_TASK DESCRIPTION_
Read the text below about a visit to a grouse research camp. At how many leks did the Boise team complete sage-sampling?

_TEXT SHOWN_
An exciting couple of days

Gail giving driving lessons to the Boise folks.

An early visit from our collaborator Jen Forbey and a few other members of her lab should have been exciting enough for early March at our camp. Jen has been looking at the interactions between grouse and sage- basically how sage nutrition and chemical defenses affect grouse physiology and foraging behavior. Her visit was for some mutual training possibilities. Her graduate student Marcella has a lot of trapping experience, and was able to show us a new spotlighting technique that we’ve now adopted. It’s an “on foot” method, where birds are first seen from a truck driving on an established road, then a pair of people walk out to the bird, one with the spotlight and a portable speaker blaring music, and the other close on their heels with a net. We trained Marcella on our video and buttprint protocols, and also got her going with a recording unit to get some recordings from her Idaho population. The Boise team also completed sage-sampling at three leks to look at forage quality surrounding these display grounds. Jen and her crew were fun even when we were squeezing 13 people in to the trailer for dinner!

_GIVEN DATA_
Se 0.769 -13.837 -1.646
Se 4.589 -13.581 -1.646
Se 2.556 -10.093 -1.378
Zn 2.8 -3.984 -0.506
Zn 2.655 -13.716 -0.056
Sn 2.083 -7.94 -0.051
Sr 10.853 -10.944 0.001
Sr 5.363 -10.831 0.033
Sn 2.761 -18.96 0.058
Se 2.63 -11.693 1.434
Se 4.457 -8.059 1.437
Se 6.216 -13.724 1.499
Se 8.064 -10.334 1.457
Se 2.71 -0.649 1.538
Se 10.063 -13.679 1.594
Se 8.244 -6.082 1.645
Se 0.759 -19.199 1.676
Se 2.784 -15.481 1.675
Se 4.622 -19.241 1.778
Se 2.76 -4.633 1.8
Se 0.826 -8.357 2.134
Zn 8.074 -12.457 2.626
Sr 5.447 -16.438 3.194
Sr 0.089 -16.335 3.194
Sn 2.8 -13.406 3.232
Sr 5.533 -5.64 3.195
Zn 2.92 -8.31 3.294
Sn 8.967 -8.705 3.408
Se 8.187 -15.798 4.614
Se 8.184 -4.643 4.577
Se 6.682 -8.284 4.84
Se 2.86 -6.223 4.81
Se 6.214 -19.135 4.936
Se 0.906 -13.682 4.933
Se 4.712 -13.7 4.906
Se 8.189 -0.856 4.884
Se 10.039 -19.162 4.97
Se 8.014 -12.191 4.995
Se 9.88 -10.732 4.959
Se 2.879 -10.075 5.034
Se 10.575 -7.145 5.612
Zn 8.13 -17.978 5.985
Sn 8.176 -2.94 6.401
Sr 5.604 -10.848 6.516
Zn 8.496 -8.103 6.501
Sn 8.232 -14.644 6.849
Se 8.395 -10.181 7.929
Se 6.245 -13.677 8.146
Se 10.158 -13.636 8.118
Se 8.106 -6.391 8.321
Zn 8.234 -13.473 9.66
Sr 10.932 -5.554 9.675
Sn 8.127 -8.523 9.767

Se in place of one Sr atom (Se33Sn8Sr7Zn8, charge +1, atomic moments summing to 0.7 μB), relaxed in r2SCAN+rVV10:
56
Lattice="0 -10.9448 6.5073 0 -10.9448 -6.5073 10.949 0 6.5073" pbc="T T T"
Zn 2.75 -9.659 -3.823
Sn 2.796 -13.411 -3.338
Se 2.766 -6.148 -1.792
Se 0.873 -13.655 -1.67
Se 4.694 -13.644 -1.646
Se 2.723 -10.119 -1.48
Zn 2.755 -3.961 -0.512
Zn 2.764 -13.814 -0.071

B 3.83 0.736 20.868
B 6.383 0.736 20.867
B 0.001 2.947 20.869
B 2.553 2.948 20.868
B 5.105 2.947 20.869
B 1.277 5.159 20.867
B 3.83 5.159 20.867
B 6.381 5.157 20.867
B 0 7.367 20.867
N 6.381 -3.685 22.432
N 2.553 -1.474 22.432
N 5.106 -1.474 22.432
N 1.277 0.736 22.432
N 3.83 0.736 22.432
N 6.382 0.736 22.432
N 0.001 2.947 22.432
N 2.553 2.947 22.432
N 5.105 2.947 22.432
N 1.277 5.158 22.432
N 3.83 5.158 22.432
N 0 7.367 22.432
B 0.001 -0.001 22.95
B 5.106 -0.001 22.95
B 2.553 4.421 22.95
B 3.83 -2.211 22.95
B 6.382 -2.211 22.95
B 2.553 0 22.95
B 1.277 2.21 22.95
B 3.829 2.21 22.95
B 6.382 2.21 22.95
B 0.001 4.421 22.95
B 5.105 4.421 22.95
B 1.277 6.631 22.95

A guest at one site (B131N132Zn, charge -1), relaxed in r2SCAN:
264
Lattice="7.6573 -4.4209 0 0 8.8419 0 0 0 22.9619" pbc="T T T"
N 3.829 -2.21 1.543
N 6.382 -2.211 1.543
N 0.001 0 1.543
N 2.553 0 1.543
N 5.105 0 1.543
N 1.277 2.21 1.543
N 3.829 2.21 1.543
N 6.382 2.21 1.543
N 0.001 4.421 1.543
N 2.553 4.421 1.543
N 5.106 4.421 1.543
N 1.277 6.632 1.543
B 5.105 -2.947 2.066
B 1.277 -0.736 2.067
B 3.828 -0.736 2.065
B 6.382 -0.737 2.066
B 0.001 1.473 2.067
B 2.553 1.473 2.067
B 5.106 1.474 2.066
B 1.277 3.683 2.065
B 3.829 3.684 2.066
B 6.383 3.685 2.065
B 0.001 5.894 2.066
B 2.553 5.894 2.066
N 5.105 -2.947 3.621
N 1.277 -0.736 3.622
N 3.828 -0.736 3.618
N 6.381 -0.737 3.621
N 0.001 1.473 3.622
N 2.553 1.473 3.622
N 5.106 1.474 3.621
N 1.277 3.682 3.618
N 3.83 3.684 3.621
N 6.383 3.685 3.618
N 0.001 5.894 3.621
N 2.553 5.894 3.621
B 6.382 -3.684 4.146
B 2.553 -1.473 4.146
B 5.102 -1.471 4.143
B 3.829 0.737 4.146
B 6.382 0.737 4.147
B 0.001 2.947 4.146
B 2.553 2.947 4.146
B 5.109 2.95 4.143
B 1.277 5.153 4.143
B 3.829 5.158 4.147
B 0.001 7.369 4.146
B 1.277 0.737 4.15
N 6.381 -3.682 5.697
N 5.097 -1.469 5.691
N 7.656 -1.474 5.697
N 1.277 0.737 5.705
N 3.83 0.739 5.697
N 6.382 0.737 5.7
N 2.555 2.947 5.697
N 5.114 2.952 5.691
N 1.277 5.148 5.691
N 3.829 5.158 5.7
N 0.002 7.367 5.697
N 2.552 7.367 5.697
B 3.824 -2.209 6.225
B 6.369 -2.203 6.215
B 0.001 0 6.234
B 2.552 0 6.234
B 5.101 0.004 6.225
B 1.277 2.21 6.234
B 3.842 2.218 6.215
B 6.387 2.212 6.225
B 0 4.416 6.225
B 2.554 4.416 6.225
B 5.11 4.424 6.225
B 1.277 6.617 6.215
N 6.353 -2.194 7.747
N 3.858 2.227 7.747
N 1.277 6.599 7.747
N 2.555 -0.001 7.786
N 5.101 0.008 7.779
N 7.654 -0.008 7.779
N 1.277 2.213 7.786
N 6.391 2.211 7.779
N 2.557 4.413 7.779
N 5.11 4.429 7.779
N 7.656 4.42 7.786
N 3.82 6.632 7.779
B 5.093 -2.938 8.303
B 7.618 -2.924 8.302
B 3.821 -0.732 8.312
B 6.367 -0.73 8.303
B 2.593 1.497 8.302
B 5.118 1.483 8.303
B 1.277 3.675 8.312
B 3.844 3.69 8.303
B 6.39 3.689 8.312
B 0.002 5.879 8.303
B 2.551 5.879 8.303
B 1.277 8.059 8.302
N 7.458 -2.832 9.79
N 2.753 1.589 9.79
N 1.277 7.874 9.79
N 3.819 -0.731 9.868
N 6.349 -0.706 9.87
N 7.648 1.43 9.87
N 5.148 1.486 9.87
N 1.277 3.672 9.868
N 3.862 3.715 9.87
N 6.392 3.69 9.868
N 2.563 5.851 9.87
N 5.063 5.907 9.87
B 6.35 -3.65 10.379
B 5.086 -1.463 10.393
B 7.613 -1.463 10.379
Zn 1.277 0.737 10.417
B 6.382 0.737 10.391
B 3.861 0.77 10.379
B 2.598 2.958 10.379
B 5.125 2.958 10.393
B 1.277 5.135 10.393
B 3.829 5.158 10.391
B 0.014 7.324 10.379
B 2.54 7.324 10.379
N 6.382 -3.679 11.984
N 5.102 -1.472 11.98
N 7.654 -1.477 11.984
N 3.829 0.742 11.984
N 6.382 0.737 11.982
N 2.557 2.944 11.984
N 5.109 2.949 11.98
N 1.277 5.154 11.98
N 3.829 5.158 11.982
N 0.005 7.366 11.984
N 2.548 7.366 11.984
N 1.277 0.737 12.23
B 5.106 -2.947 12.505
B 3.824 -0.734 12.499
B 6.382 -0.738 12.505
B 5.105 1.473 12.505
B 1.277 3.678 12.499
B 3.829 3.683 12.505
B 6.387 3.687 12.499
B 0.001 5.895 12.505
B 2.553 5.895 12.505
B 1.277 -0.733 12.559
B 0.004 1.472 12.559
B 2.55 1.472 12.559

_OUTPUT BELOW_
Three leks.